Sometimes I forget that there are other rooms in my house.
Most days, I feel like I live in the laundry room. With two adults, three active little girls and one very messy baby boy contributing to the “to-be-washed” pile, I might as well just pull a cot in there and call it a night.
There’s no room for an extra bed there, though. Extra things go in there. I don’t mean for them to go there – they just do. They gravitate there.
The nice long countertop is never available for folding purposes. It’s always full of tote bags, swimsuits, birthday presents, wrapping paper, cleaning supplies, umbrellas, crates full of Play-doh, an Easy Bake Oven, a plastic kite and umpteen other things that don’t have a real “home” in my home.
Sure, I clean it out now and then, but somehow the laundry room remains a magnet for all things random.
Even when you don’t have much space, or even a designated laundry room, there are still many ways to do laundry. Some people do a load or two every day. Some have a designated “laundry day,” when they lug everything into the laundry room. Some leave it going all the time, choosing to live in laundry limbo, with clothes piled in bins or hanging on various racks all over the place.
I, for one, have a system.
Five baskets: one for each child, one for grown-ups. This is my sorting mantra: “Sadie, Adelaide, Josie, grown-up, baby, grown-up, Josie, Sadie, grown-up, Adelaide, baby, grown-up.” (I’ve been known to wake myself up from a sound sleep while muttering this strange incantation.)
My children know that there is always laundry to do. I usually have one load in the washer, one in the dryer and one in the laundry room sink (basically a holding cell for all the dirty clothes I can’t stuff into the washer). Sometimes the kids help while standing on a little blue step-stool (Josie especially loves to put in detergent; Adelaide likes to help move wet loads from the washer to the dryer.)

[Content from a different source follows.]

According to ML-r2SCAN meta-GGA, Cs<sub>2</sub>CdV<sub>2</sub>O<sub>6</sub>Br<sub>2</sub> [Cm] has a reflectance below the gap of 0.084. At the ML-r2SCAN meta-GGA level, C<sub>28</sub>H<sub>22</sub>N<sub>4</sub>O<sub>2</sub> [P-1] shows a vibrational free energy (298 K) of 191 meV/atom. According to ML-r2SCAN+rVV10, SnInNS<sub>2</sub> [I4<sub>1</sub>/a] has a density of 4.57 g/cm³. According to ML-r2SCAN meta-GGA, NaP2 [Pnnm] (at 300 K) has a heat capacity weighted anharmonic linewidth percent of frequency of 4.66.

They seem to want to help me conquer the summit of Mount Laundry. I am suspicious though. I think they just hang around until they see me pulling the warm clean stuff out of the dryer. They immediately confiscate the toasty sheets so they can wrap themselves up like mummies and relax in the laundry basket.
They do help fold and put away, though. I’ve labeled all their dresser drawers so they can remember what goes where. Sadie brings the upstairs hamper down every morning as one of her regular chores. Adelaide and Josie argue over who gets to fold the towels – kitchen towels are a hot commodity in the laundry business. Even with help, though, the summit seems unreachable.

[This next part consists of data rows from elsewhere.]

Estimates, from a fitted model

Columns: ML-estimated energy gap [eV]; ML-estimated atomic volume [Å³]
Cu₂ZnSn₀.₉B₀.₁Se₄ = 1.08, 22.6
BaBi₀.₉Mo₀.₁IO₂ = 2.82, 24.7
Er2Mo4Cl2O13 = 3.19, 16.40
I4Pd(TeO3)4 = 1.76, 19.72
K₂Bi₈Se₃ = 0.38, 33.3
RbInGe0.2Sn1.8Te6 = 1.01, 37.0
CaBa₂O₅ = 3.83, 16.19
HfTeO = 1.23, 20.1
KYMo2O8 = 3.81, 14.64
W₃Zn₂O₈ = 1.81, 11.05
YAg₃Te₃ = 0.63, 26.8
Ge₀.₉₄Si₀.₀₆ = 0.78, 22.4
K₅Zn₄Sn₅H₄NO₁₇ = 3.33, 13.97
Cr₀.₀₉Y₂.₉₁GaS₆ = 2.44, 22.4
LiBaAs = 1.31, 26.9
Cs₂SnI₀.₉Br₅.₁ = 2.27, 37.4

So I say to myself, “Self, how do I down-size this mountain?” Then I answer myself with increasingly ridiculous ideas.
Maybe I should set my standards a little bit lower: It doesn’t matter if there’s ketchup on that pink T-shirt. Red and pink are in the same color family! Wear it one more time.
Maybe I should try to develop a higher dirt tolerance: It doesn’t matter if there is mud on the knees of those jeans. Brown is in this season. Wear it one more time.
Maybe I should worry less about comfort: It doesn’t matter if your socks feel crunchy. They look fine. Wear them one more time.
Or smell: I can’t smell you from over here. Oh, wait. Stand downwind. That’s better. Yeah, we can get one more day out of that.
I have a system. I didn’t say that it worked – just that I have one. I guess it will be a while before we plant the victorious laundry flag on the top of this particular mountain.